RustCrypto / asm-hashes

Assembly implementations of cryptographic hash functions
46 stars 26 forks source link

POC: AVX2 sha256 #32

Closed haraldh closed 3 years ago

haraldh commented 3 years ago

Here is a quick POC for sha256 with SIMD... let me know, if you accept code with the OpenIB.org BSD license.

Before:

test bench1_10    ... bench:          39 ns/iter (+/- 2) = 256 MB/s
test bench2_100   ... bench:         349 ns/iter (+/- 23) = 286 MB/s
test bench3_1000  ... bench:       3,412 ns/iter (+/- 11) = 293 MB/s
test bench4_10000 ... bench:      34,084 ns/iter (+/- 3,183) = 293 MB/s

After:

test bench1_10    ... bench:          27 ns/iter (+/- 1) = 370 MB/s
test bench2_100   ... bench:         232 ns/iter (+/- 5) = 431 MB/s
test bench3_1000  ... bench:       2,082 ns/iter (+/- 85) = 480 MB/s
test bench4_10000 ... bench:      20,543 ns/iter (+/- 2,686) = 486 MB/s
tarcieri commented 3 years ago

Thanks for opening this PR! It'd be great to have AVX2 support for SHA-256, unfortunately I think the licensing is going to pose a problem for us.

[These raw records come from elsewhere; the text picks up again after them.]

N 4.479 -12.644 9.13
Al 7.504 -12.644 9.122
Al -2.444 -9.503 9.142
N -0.535 -9.486 9.131
Al 2.491 -9.474 9.112
Al -2.51 -12.644 9.166
Al 2.546 -12.644 9.155
P -4.762 -12.643 10.201
N 1.956 -15.822 10.945
Sc -5.007 -15.588 10.95
N -8.015 -12.644 10.928
Sc -5.007 -9.699 10.95
N 1.956 -9.466 10.945
Sc 9.998 -12.644 10.957

A periodic cell (Al55N64PSc8, charge -1, atomic moments summing to 0.5 μB), relaxed in r2SCAN:
128
Lattice="-10.0372 -6.3218 -0.0035 10.0372 -6.3218 0.0035 0.0141 -6.3218 10.9645" pbc="T T T"
Al 0.054 -9.494 0.034
N 2.006 -9.509 0.02
Sc -5.069 -9.392 0.026
N -2.984 -9.44 0.023
N 2.049 -6.327 0.01
Al 5.033 -6.322 0.032
N 6.998 -6.315 0.026
Sc -5.056 -3.261 0.024
N -2.974 -3.181 0.019
N 1.981 -3.158 0.009
Al 0.048 -3.147 0.026
P -4.986 -6.452 0.56
Al 2.454 -11.118 0.948
Al -2.492 -11.023 0.949
Al -2.375 -7.878 0.947
Al 2.536 -7.886 0.94
Al 2.528 -4.767 0.942
N -0.602 -10.968 0.997
N -0.488 -8.055 1.034
Al -7.656 -7.893 0.971
Al 7.548 -7.924 0.95
N 4.444 -7.845 0.974
N 4.437 -4.805 0.977
Al -2.344 -4.72 0.955
N -0.47 -4.573 1.046
N -0.596 -1.668 0.997
N -5.707 -4.958 1.056
N -5.821 -7.812 1.164
Al -4.994 -11.074 2.749
Al 5.049 -7.898 2.746
N -3.085 -11.07 2.763
N 1.91 -11.066 2.773
Al 0.004 -11.049 2.761
N -8.164 -7.918 2.801
Al -4.964 -7.874 2.831
N -3.058 -7.892 2.766
Al 0.076 -7.933 2.769
N 1.979 -7.924 2.777
N 6.957 -7.894 2.766
Al 10.018 -7.92 2.779
Al -4.958 -4.805 2.792
N -3.058 -4.76 2.754
Al 0.078 -4.711 2.78
N 1.98 -4.726 2.784
N 4.417 -6.329 3.55
Al -2.497 -9.483 3.65
N -0.619 -9.485 3.565
N 4.509 -9.514 3.649
N -5.659 -6.327 3.614
N -0.635 -3.167 3.573
Al 2.487 -12.653 3.67
Al -2.462 -12.641 3.668
N -0.551 -12.639 3.677
Al -7.45 -9.475 3.671
N -5.532 -9.476 3.678
Al 2.591 -9.502 3.66
Al 7.528 -9.489 3.655
Al -2.409 -6.324 3.661
N -0.491 -6.324 3.673
Al 2.535 -6.327 3.658
Sc -5.036 -12.643 5.51
N -2.959 -12.642 5.492
Al 0.026 -12.644 5.521
N 1.98 -12.646 5.521
Sc 5.035 -12.643 5.531
N -7.961 -9.481 5.488
Al -4.967 -9.469 5.513
N -3.02 -9.475 5.502
Sc 0.012 -9.476 5.488
N 2.082 -9.492 5.479
Al 5.065 -9.502 5.503
N 7.01 -9.49 5.505
N -2.936 -6.321 5.485
Al 0.052 -6.322 5.526
N 2.009 -6.324 5.513
Sc 0.009 -3.168 5.491
Al -2.465 -14.211 6.436
Al 2.567 -14.243 6.439
Al -2.461 -11.074 6.435
Al 7.577 -11.075 6.441
Al -7.465 -11.043 6.443
Al 2.566 -11.049 6.435
N -5.589 -10.929 6.44
N 4.45 -8.04 6.437
Al -2.458 -7.888 6.436
Al 2.574 -7.928 6.44
N -0.58 -14.144 6.46
N -0.577 -11.143 6.458
N 4.446 -10.971 6.49
N -5.589 -7.995 6.489
N -0.581 -7.806 6.473
N -0.583 -4.838 6.476
Al -4.985 -14.214 8.212
N -3.063 -14.226 8.244
Al 0.071 -14.22 8.214
N 1.974 -14.23 8.244
Al -10.015 -11.075 8.232
N -8.127 -11.06 8.233
Al -4.983 -11.069 8.21
N -3.061 -11.052 8.24
Al 0.07 -11.071 8.211
N 1.972 -11.064 8.239
N -3.079 -7.921 8.247
Al 0.022 -7.89 8.233
N 1.911 -7.911 8.229
Al 5.048 -11.032 8.257
N 6.958 -11.036 8.253
Al -4.987 -7.928 8.255
N -5.651 -12.639 8.854
N -0.517 -12.645 8.93
N -0.649 -6.322 9.009
Al 2.53 -15.823 9.125
Al -7.458 -12.649 9.104
Al -2.41 -12.636 9.114
Al 7.511 -12.64 9.125
N -5.62 -9.498 9.05
Al 2.522 -9.47 9.122
N 4.408 -9.464 9.052
Al -2.443 -15.779 9.159
N -0.521 -15.8 9.158
Al 2.566 -12.645 9.161
N 4.499 -12.642 9.152
Al -2.442 -9.499 9.153
N -0.523 -9.487 9.152
N -8.039 -12.66 10.941
N -2.342 -12.608 10.954
Sc -0.131 -12.636 10.955
Sc 9.972 -12.638 10.951

A periodic cell (Al55N64PSc8, charge +1, atomic moments summing to 0.7 μB), relaxed in r2SCAN:
128
Lattice="-10.0372 -6.3218 -0.0035 10.0372 -6.3218 0.0035 0.0141 -6.3218 10.9645" pbc="T T T"
Sc -5.05 -9.464 0.011
N -2.984 -9.472 0.005
Al 0.037 -9.491 0.024
N 1.99 -9.492 0.013
Sc 4.988 -9.501 0.014
N -8.09 -6.322 0.001
N -2.612 -6.322 0.016
Al 5.04 -6.322 0.023
N 7.004 -6.322 0.016
N -2.984 -3.172 0.004
Al 0.037 -3.152 0.024
N 1.99 -3.152 0.013
P -5.151 -6.323 0.054
Al 2.423 -11.09 0.939
Al -7.615 -7.875 0.935
Al -2.397 -7.931 0.949
Al 2.519 -7.874 0.943
N -5.684 -7.668 0.909
N -5.683 -4.976 0.908
Al 2.519 -4.77 0.943
Al -2.397 -4.712 0.949
Al -2.491 -11.039 0.951
N -0.605 -10.959 0.997
N -0.526 -8.04 1.014
Al 7.546 -7.926 0.954
N 4.421 -7.818 0.979
N 4.421 -4.826 0.979
N -0.526 -4.603 1.015
N -0.605 -1.684 0.996
Al -4.989 -7.86 2.746
N -3.098 -7.888 2.731
Al 5.038 -7.879 2.743
Al -4.989 -4.784 2.746
N -3.098 -4.756 2.731
Al 5.038 -4.764 2.743
N -3.095 -11.078 2.757
Al -0.001 -11.04 2.759
N 1.917 -11.048 2.758
N -8.12 -7.918 2.754
Al 0.045 -7.928 2.763
N 1.948 -7.917 2.768
N 6.942 -7.888 2.761
Al 0.045 -4.715 2.763
N 1.947 -4.727 2.768
Al -0.001 -1.603 2.758
N -5.669 -6.322 3.523
Al 2.478 -12.644 3.644
N -5.548 -9.465 3.628
Al -2.528 -9.483 3.642
N -0.646 -9.479 3.559
N 4.489 -9.501 3.631
Al 7.509 -9.483 3.646
Al -2.44 -6.322 3.643
Al 2.504 -6.322 3.649
N 4.388 -6.322 3.551
N -0.645 -3.164 3.558
Al -2.452 -12.644 3.66
N -0.535 -12.643 3.665
Al -7.465 -9.483 3.652
Al 2.572 -9.482 3.655
N -0.526 -6.322 3.657
N -2.96 -12.644 5.484
Al 0.022 -12.644 5.514
N 1.984 -12.644 5.498
Sc 5.001 -12.644 5.477
N -7.958 -9.487 5.477
Al -4.996 -9.487 5.512
N -3.053 -9.488 5.496
Sc -0.001 -9.481 5.481
N 2.079 -9.478 5.48
Al 5.041 -9.479 5.515
N 6.985 -9.478 5.5
Sc 10.036 -9.484 5.484
N -2.967 -6.322 5.467
Al 0.021 -6.322 5.509
N 1.981 -6.322 5.504
Sc 5.011 -6.322 5.489
Al -2.471 -14.209 6.428
Al 2.554 -14.24 6.426
Al -7.494 -11.054 6.43
Al -2.472 -11.078 6.428
Al 7.558 -11.075 6.423
Al 2.555 -11.047 6.426
Al -2.479 -7.89 6.419
Al 2.543 -7.912 6.433
N -0.589 -14.138 6.464
N -0.589 -11.149 6.464
N -5.606 -10.983 6.507
N 4.437 -10.968 6.472
N -5.6 -7.997 6.468
N 4.431 -7.982 6.51
N -0.595 -7.811 6.464
N -0.595 -4.832 6.463
Al 0.055 -14.213 8.215
N 1.957 -14.221 8.233
N -8.109 -11.075 8.239
Al 0.055 -11.075 8.215
N 1.957 -11.067 8.233
Al 5.046 -11.051 8.234
N 6.952 -11.041 8.239
Al -4.992 -7.915 8.231
N -3.086 -7.924 8.235
Al 0.01 -7.89 8.222
N 1.929 -7.891 8.243
Al 0.01 -4.753 8.222
N -3.086 -14.221 8.252
N -3.086 -11.067 8.253
Al -4.976 -11.022 8.259
Al 5.062 -7.945 8.262
N -0.559 -12.644 8.972
N -0.641 -6.322 9.003
Al -2.44 -15.799 9.146
N -0.522 -15.801 9.146
Al 2.508 -15.803 9.123
Al -2.428 -12.644 9.114
Al 2.562 -12.644 9.15
N 4.492 -12.644 9.147
Al 7.512 -12.644 9.111
N -5.639 -9.478 9.05
Al -2.44 -9.488 9.146
N -0.522 -9.486 9.145
Al 2.508 -9.485 9.123
N 4.398 -9.488 9.054
Al -7.576 -12.644 9.157
N -5.616 -12.644 9.332
Sc -0.097 -12.643 10.963
N 2.036 -12.644 10.963
Sc 9.928 -12.643 10.962

S -5.951 -1.273 -7.627
S -13.426 -1.111 -7.635
S -15.439 2.095 -7.582
S -11.673 2.244 -7.646
S -7.851 2.373 -7.611
S -9.847 5.532 -7.606
S -9.678 -1.386 -7.366
S -9.714 -3.314 -4.856
S -13.662 3.341 -4.93
S -9.592 3.551 -4.853
S -7.77 -0.172 -4.755
S -11.744 0.143 -4.803
S -3.81 0.15 -4.773
S -5.857 3.314 -4.843
Sb -13.572 1.21 -3.558
Sb -7.71 -2.283 -3.468
Sb -7.79 4.519 -3.497
Sb -11.632 -2.198 -3.348
Sb -9.598 1.108 -3.258
Sb -5.73 1.151 -3.31
Sb -11.461 4.558 -3.348
S -9.792 5.643 -1.661
S -9.632 -0.876 -1.574
S -7.785 2.219 -1.561
S -11.539 2.313 -1.575
S -5.769 -1.119 -1.538
S -3.957 2.193 -1.539
S -15.642 2.131 -1.146
Ge -7.776 0.097 -0.152
Ge -3.832 0.058 -0.113
Ge -13.268 3.483 -0.071
Ge -9.714 3.288 0.001

Sb in place of one S atom (Ge7S27Sb15, charge -1), relaxed in r2SCAN+rVV10:
49
Lattice="-9.6655 -3.3482 0 -7.7324 6.6964 0 -1.9331 -1.1161 -12.4063" pbc="T T T"
Ge -13.638 -1.252 -12.382
Ge -9.656 -1.205 -12.306
Ge -15.443 2.344 -12.35
S -15.481 -0.104 -10.989
S -3.848 0.032 -10.975
S -9.592 3.312 -11.001
S -9.613 -3.284 -10.94
S -11.416 0.059 -10.905
S -13.74 3.347 -10.886
S -7.819 -0.071 -10.816
Sb -7.733 -2.242 -9.181
Sb -9.71 1.042 -9.182
Sb -13.568 1.087 -9.116
Sb -5.802 1.134 -9.107
Sb -11.597 -2.266 -8.892
Sb -11.599 4.43 -8.82
Sb -7.693 4.396 -8.798
S -5.805 -1.143 -7.658
S -13.557 -1.127 -7.643
S -9.776 -1.043 -7.637
S -15.373 2.113 -7.607
S -11.765 2.165 -7.641
S -7.579 2.171 -7.581
Sb -9.674 5.548 -6.986
S -9.723 3.173 -4.862
S -9.458 -3.227 -4.849
S -11.641 0.006 -4.755
S -7.651 0.032 -4.796
S -4.013 0.16 -4.816
S -13.48 3.357 -4.781
S -5.827 3.398 -4.794
Sb -7.734 -2.182 -3.378
Sb -5.812 1.111 -3.409
Sb -13.515 1.15 -3.367
Sb -7.685 4.491 -3.389
Sb -11.609 -2.193 -3.337
Sb -9.722 1.178 -3.336
Sb -11.622 4.402 -3.341
S -11.604 2.327 -1.69
S -9.677 -1.231 -1.606
S -5.673 -1.112 -1.554
S -15.613 2.148 -1.625
S -3.691 2.194 -1.562
S -7.866 2.387 -1.585
S -9.675 5.657 -1.464
Ge -3.772 -0.022 -0.081
Ge -0.089 0.046 -0.094
Ge -9.498 3.332 0.001
Ge -5.906 3.488 -0.027

Ge in place of one S atom (Ge8S27Sb14, charge -2), loosely relaxed in r2SCAN+rVV10:
49
Lattice="-9.6655 -3.3482 0 -7.7324 6.6964 0 -1.9331 -1.1161 -12.4063" pbc="T T T"
Ge -11.409 2.186 -12.358
Ge -13.651 -1.223 -12.338
Ge -9.66 -1.224 -12.327
Ge -15.471 2.362 -12.312
S -9.597 -3.278 -10.955
S -15.475 -0.091 -11.011
S -3.905 0.055 -10.981
S -9.574 3.289 -10.992
S -11.422 0.052 -10.93
S -13.75 3.344 -10.882
S -7.789 -0.073 -10.807
Sb -7.695 -2.246 -9.176
Sb -9.722 1.019 -9.146
Sb -13.559 1.079 -9.077
Sb -5.832 1.135 -9.099
Sb -11.606 -2.353 -8.807
Sb -11.484 4.48 -8.786
Sb -7.774 4.452 -8.704
S -5.775 -1.133 -7.682
S -13.556 -1.136 -7.626
S -9.791 -1.065 -7.617
S -15.37 2.121 -7.579
S -11.725 2.166 -7.646
S -7.642 2.167 -7.567
Ge -9.679 5.545 -7.026
S -9.493 -3.251 -4.873
S -9.722 3.21 -4.879
S -11.676 0.03 -4.771
S -7.612 -0.001 -4.812
S -3.979 0.173 -4.834
S -13.454 3.347 -4.815
S -5.829 3.399 -4.811
Sb -11.631 -2.202 -3.353
Sb -7.757 -2.182 -3.393
Sb -13.524 1.147 -3.4
Sb -5.804 1.08 -3.4
Sb -11.624 4.401 -3.365
Sb -7.695 4.499 -3.411
Sb -9.724 1.206 -3.341
S -11.575 2.315 -1.736
S -9.636 -1.23 -1.605
S -5.702 -1.114 -1.591
S -15.647 2.154 -1.606
S -3.69 2.187 -1.576
S -7.878 2.379 -1.592
S -9.662 5.685 -1.487
Ge -3.759 0.013 -0.063
Ge -0.077 0.032 -0.141
Ge -5.905 3.491 -0.017

Ge in place of one S atom (Ge8S27Sb14, charge -1, atomic moments summing to 0.6 μB), loosely relaxed in r2SCAN+rVV10:
49
Lattice="-9.6655 -3.3482 0 -7.7324 6.6964 0 -1.9331 -1.1161 -12.4063" pbc="T T T"
Ge -13.724 -1.21 -12.385
Ge -5.615 -1.111 -12.404
Ge -11.38 2.197 -12.347
Ge -15.522 2.333 -12.34
S -9.55 -3.315 -10.98
S -3.967 -0.018 -11.047
S -9.662 3.316 -11.022
S -15.491 -0.081 -10.948
S -13.643 3.437 -10.869
S -7.776 -0.025 -10.755
S -11.426 0.078 -10.844
Sb -7.693 -2.253 -9.231
Sb -9.726 1.015 -9.174
Sb -13.544 1.089 -9.1
Sb -5.855 1.158 -9.109
Sb -11.605 -2.348 -8.726
Sb -11.538 4.478 -8.66
Sb -7.742 4.443 -8.612
S -5.813 -1.127 -7.66
S -13.49 -1.075 -7.605
S -9.794 -1.058 -7.62
S -15.383 2.128 -7.566
S -11.772 2.208 -7.601
S -7.595 2.172 -7.535
Ge -9.65 5.562 -6.947
S -9.788 -3.399 -4.95
S -3.904 0.135 -4.894
S -9.71 3.29 -4.862
S -5.904 3.333 -4.862
S -11.565 0.039 -4.791
S -7.615 0.002 -4.806
S -13.402 3.423 -4.812
Sb -11.597 -2.243 -3.45
Sb -5.807 1.163 -3.466
Sb -7.734 4.453 -3.476
Sb -7.693 -2.179 -3.358
Sb -11.616 4.424 -3.401
Sb -13.439 1.134 -3.332
Sb -9.683 1.147 -3.326
S -11.634 2.238 -1.799
S -5.944 -1.212 -1.667
S -9.58 -1.186 -1.593
S -15.517 2.192 -1.567
S -3.766 2.328 -1.567
S -7.778 2.319 -1.542
S -9.611 5.692 -1.481
Ge -5.898 3.486 -0.052
Ge -7.778 6.673 -0.139
Ge -7.778 -0.154 -0.024

N 1.885 0.47 0.846
N 1.005 3.477 0.848
N 10.706 9.572 0.825
N 7.717 10.362 0.844
N 10.31 1.196 0.907
N 7.193 1.933 0.898
N 4.106 2.73 0.966
Ga 4.069 9.356 1.219
Ga 8.01 5.441 1.27
Ga 1.876 7.071 1.266
Ga 10.249 7.744 1.255
Ga 7.195 8.556 1.327
Ga 1.025 10.098 1.318
Ga 6.754 0.121 1.388
Ga 3.714 0.891 1.352
Ga 8.973 2.44 1.439
Ga 2.759 4.004 1.437
Ga 11.118 4.747 1.363
Ga 4.994 6.21 1.373
Ga 0.56 1.712 1.501
Ga 5.876 3.194 1.526
Ga 9.45 10.897 1.496
N 1.893 7.052 3.249
N 10.246 7.781 3.244
N 4.088 9.324 3.22
N 6.748 0.126 3.347
N 3.674 0.896 3.332
N 11.142 4.729 3.32
N 8.055 5.501 3.259
N 4.982 6.262 3.313
N 7.186 8.542 3.28
N 1.017 10.076 3.28
N 0.579 1.683 3.421
N 8.947 2.443 3.391
N 5.864 3.197 3.44
N 2.761 3.983 3.37
N 9.414 10.851 3.419
Ga 3.212 5.776 3.948
Ga 0.115 6.528 3.904
Ga 8.503 7.266 3.939
Ga 5.409 8.055 3.924
Ga 2.344 8.822 3.929
Ga 10.738 9.545 3.949
Ga 1.908 0.382 3.967
Ga 10.284 1.175 4.027
Ga 7.186 1.906 4.012
Ga 4.079 2.685 4.004
Ga 0.995 3.48 4
Ga 9.371 4.246 3.966
Ga 6.311 5.003 3.983
Ga 7.631 10.32 3.973
Ga 4.539 11.085 3.962
N 1.892 0.382 5.921
N 7.171 1.916 5.949
N 0.994 3.464 5.932
N 9.369 4.247 5.918
N 6.301 5.004 5.931
N 3.226 5.764 5.894
N 0.124 6.523 5.877
N 8.504 7.278 5.904
N 5.423 8.051 5.897
N 2.348 8.83 5.891
N 10.745 9.557 5.903
N 7.633 10.323 5.929
N 4.543 11.091 5.926
N 10.283 1.164 5.973
N 4.074 2.695 5.955
Ga 8.937 2.453 6.542
Ga 11.146 4.734 6.537
Ga 1.904 7.04 6.5
Ga 10.27 7.79 6.542
Ga 9.412 10.819 6.548
Ga 6.753 0.129 6.572
Ga 3.649 0.894 6.558
Ga 0.592 1.673 6.569
Ga 5.855 3.217 6.558
Ga 2.747 3.997 6.56
Ga 8.051 5.51 6.595
Ga 4.979 6.273 6.576
Ga 7.186 8.547 6.573
Ga 4.109 9.311 6.575
Ga 1.014 10.08 6.577
N 1.928 7.044 8.424
N 6.763 0.134 8.53
N 3.643 0.899 8.511
N 0.606 1.663 8.526
N 8.921 2.451 8.47
N 5.843 3.225 8.506
N 2.716 4.012 8.503
N 11.142 4.715 8.483
N 4.983 6.27 8.542
N 10.268 7.791 8.499
N 7.199 8.552 8.54
N 4.126 9.31 8.549
N 9.434 10.806 8.499
N 8.031 5.505 8.56
N 1.017 10.086 8.555
Ga 10.267 1.169 9.02
Ga 0.172 6.519 9.014
Ga 7.163 1.944 9.136
Ga 4.048 2.728 9.066
Ga 9.373 4.218 9.133
Ga 4.543 11.126 9.129
Ga 1.908 0.39 9.23
Ga 0.976 3.454 9.189
Ga 6.26 4.982 9.241
Ga 3.201 5.78 9.187
Ga 8.515 7.279 9.203
Ga 5.46 8.024 9.209
Ga 2.333 8.783 9.15
Ga 10.748 9.54 9.209
Ga 7.673 10.337 9.172
N 10.232 1.18 10.898
N 0.269 6.524 10.885
N 3.986 2.762 10.951
N 7.125 1.953 11.086
N 9.36 4.204 11.073
N 3.195 5.79 11.114
N 2.372 8.77 11.096
N 7.741 10.362 11.121
N 4.534 11.146 11.113
N 0.901 3.422 11.214
N 8.521 7.266 11.182
N 5.488 8.047 11.232
N 10.792 9.484 11.25
N 1.93 0.399 11.287
N 6.212 4.955 11.256
Ga 4.126 9.334 11.482
Ga 11.112 4.838 11.606
Ga 6.799 0.155 11.706
Ga 3.747 1.046 11.742
Ga 0.434 1.566 11.71
Ga 8.922 2.413 11.671
Ga 5.719 3.117 11.73
Ga 10.364 7.593 11.673
Ga 9.538 10.903 11.683
Ga 2.715 3.997 11.796
Ga 8.017 5.447 11.77
Ga 7.276 8.613 11.891
Ga 1.099 10.024 11.915
Ga 4.91 6.267 11.96
Ge 1.886 6.983 12.034
O 10.645 6.035 13.062
O 10.962 0.326 13.191
O 4.881 2.035 13.207
H 2.737 3.928 13.319
O 6.648 -0.169 13.448
O 8.936 1.986 13.435
O 8.188 5.301 13.56
O 7.407 8.929 13.687
O 1.458 9.778 13.667
O 4.81 6.357 13.788
Si 9.609 5.574 14.244
Si 9.823 0.923 14.258
Si 7.077 10.349 14.407
Si 4.96 2.416 14.811
O 8.502 11.112 14.75
O 6.06 3.63 14.866
O 3.144 8.059 14.872
Si 2.384 9.486 14.938
O 10.139 4.243 14.966
O 3.554 10.625 14.956
Si 3.924 6.661 15.107
O 3.511 2.904 15.335
O 2.809 5.475 15.303
O 9.628 6.825 15.272
O 10.576 1.673 15.476
O 5.432 1.19 15.741
O 0.98 3.488 15.68
O 6.107 10.231 15.716
Si 10.891 3.199 15.939
Si 2.49 4.015 15.925
O 7.368 5.844 16.023
Si 4.74 11.069 15.976
Si 6.777 4.315 16.154
O 1.545 9.552 16.307
Si 8.52 6.945 16.431
O 4.771 6.785 16.526
O 8.191 8.524 16.648
O 7.903 3.297 16.698
O 10.507 9.872 16.852
O 5.618 4.444 17.288
O 10.349 3.351 17.476
O 2.621 4.115 17.509
Si 0.498 9.585 17.509
Si 9.025 9.651 17.482
O 4.229 10.793 17.485
O 8.115 10.976 17.673
Si 5.265 5.936 17.843
O 9.115 6.47 17.86
Si 8.815 3.205 18.045
O 0.519 8.159 18.301
O 0.919 10.786 18.532
O 6.598 6.434 18.672
O 8.566 1.821 18.823
Si 2.746 4.864 18.916
O 4.061 5.82 18.91
Si 4.875 -0.187 19.016
Si 8.009 0.315 18.985
O 9.374 9.193 19.004
O 6.419 0.266 19.136
O 8.348 4.365 19.087
Si 8.131 5.975 19.054
O 1.456 5.795 19.206
O 3.989 1.15 19.272
Si 0.988 7.295 19.594
O 2.91 3.652 19.953
O 4.027 10.04 20.003
Si 1.198 -0.143 20.06
O 2.264 8.044 20.242
O 1.645 1.399 20.279
Si 3.127 2.093 20.282
O 8.149 11.079 20.332
O 8.593 6.627 20.45
Si 9.431 10.102 20.354
O 10.697 11.097 20.478
O 11.227 7.131 20.648
Si 2.872 9.373 20.94
O 1.685 10.466 21.059
Si 9.765 7.363 21.294
O 9.476 8.95 21.474
O 3.963 2.186 21.661
O 5.348 0.031 22.331
O 3.249 8.928 22.465
Si 4.834 1.472 22.8
O 9.658 6.751 22.816
O 5.732 8.959 23.407
O 4.92 4.466 23.506
O 11.062 4.591 23.539
O 1.124 7.647 23.504
O 6.051 2.233 23.567
O 9.778 2.228 23.616
O 8.363 4.414 23.631
O 2.327 5.04 23.559
O 1.119 1.188 23.726
O 6.973 6.562 23.653
O 7.789 -0.247 23.8
O 4.277 6.908 23.799
O 8.322 8.635 23.829
Si 2.292 8.701 23.776
Ga 5.601 10.699 23.78
O 9.913 10.651 23.823
O 3.698 1.036 23.946
Ga 0.762 5.898 23.925
Si 8.529 7.049 23.938
O 1.645 10.2 23.87
Si 9.791 3.767 24.045
Ga 6.604 4 23.965
Ga 10.855 0.893 24.102
Si 3.776 5.38 24.09
Si 5.735 7.558 24.087
Si 8.446 10.169 24.242
Si 2.312 0.279 24.254
H 7.647 1.552 25.042
H 1.499 3.074 24.995
H 11.133 9.343 24.978
H 4.668 2.404 25.121

A periodic cell (Ga78GeH5N75O73Si33, charge +2), relaxed in r2SCAN:
265
Lattice="11.4786 0 0 -0.4415 11.4701 0 0.483 -0.349 25.1699" pbc="T T T"
N 8.457 7.219 0.521
N 2.302 8.866 0.452
N 4.594 11.132 0.617
N 9.38 4.201 0.72
N 3.219 5.753 0.739
N 0.116 6.5 0.735
N 5.408 8.028 0.704
N 6.246 4.9 0.763
N 10.709 9.581 0.843
N 1.887 0.479 0.861
N 10.313 1.206 0.921
N 7.196 1.944 0.911
N 1.008 3.489 0.868
N 7.722 10.37 0.858
N 4.107 2.744 0.981
Ga 4.071 9.367 1.218
Ga 3.718 0.902 1.345
Ga 8.011 5.451 1.269
Ga 1.878 7.083 1.27
Ga 10.249 7.753 1.255
Ga 7.198 8.565 1.325
Ga 1.029 10.108 1.319
Ga 6.759 0.13 1.383
Ga 8.976 2.449 1.441
Ga 2.76 4.016 1.447
Ga 11.12 4.759 1.368
Ga 4.996 6.22 1.379
Ga 0.562 1.721 1.503
Ga 5.878 3.204 1.531
Ga 9.453 10.908 1.498
N 4.09 9.337 3.238
N 3.677 0.911 3.343
N 11.145 4.744 3.341
N 8.059 5.515 3.274
N 4.984 6.274 3.334
N 1.896 7.066 3.275
N 10.249 7.794 3.263
N 7.19 8.554 3.292
N 1.02 10.089 3.298
N 6.752 0.14 3.357
N 0.581 1.698 3.435
N 8.951 2.457 3.405
N 2.764 3.997 3.392
N 9.417 10.864 3.433
N 5.867 3.209 3.454
Ga 0.117 6.542 3.903
Ga 8.504 7.279 3.937
Ga 5.415 8.07 3.915
Ga 2.348 8.838 3.93
Ga 10.739 9.56 3.944
Ga 1.912 0.399 3.96
Ga 10.287 1.189 4.024
Ga 7.191 1.917 4.01
Ga 4.084 2.696 4
Ga 0.996 3.493 3.999
Ga 9.373 4.258 3.965
Ga 6.317 5.014 3.978
Ga 3.215 5.79 3.95
Ga 7.634 10.334 3.968
Ga 4.544 11.102 3.954
N 1.895 0.403 5.932
N 0.995 3.479 5.949
N 9.374 4.261 5.934
N 6.308 5.017 5.943
N 3.229 5.78 5.926
N 0.127 6.54 5.911
N 8.506 7.293 5.92
N 5.43 8.067 5.91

Offhand I'm not sure where to get an implementation which is license compatible (I just checked the public domain sources in the eBACS SUPERCOP repo but there doesn't appear to be one).

tarcieri commented 3 years ago

Also note that where possible we like to have core::arch over ASM, as it's easier to maintain and generally safer. All of our current AVX2 backends are written that way. Here's an example:

https://github.com/RustCrypto/universal-hashes/blob/master/poly1305/src/backend/avx2/helpers.rs

Not sure how interested you are in this particular problem but if you'd really like to dig into it, that'd be great.

haraldh commented 3 years ago

I am sorry, it was just a POC... I don't have the time to dig into that further.

newpavlov commented 3 years ago

The licensing issue is not critical (e.g. the currently used assembly files are licensed under MIT only), but we certainly would like to keep licensing of crates simple if possible. Also I agree with @tarcieri about using intrinsics, currently we have to use asm files for ARM only because the relevant intrinsics are currently unstable.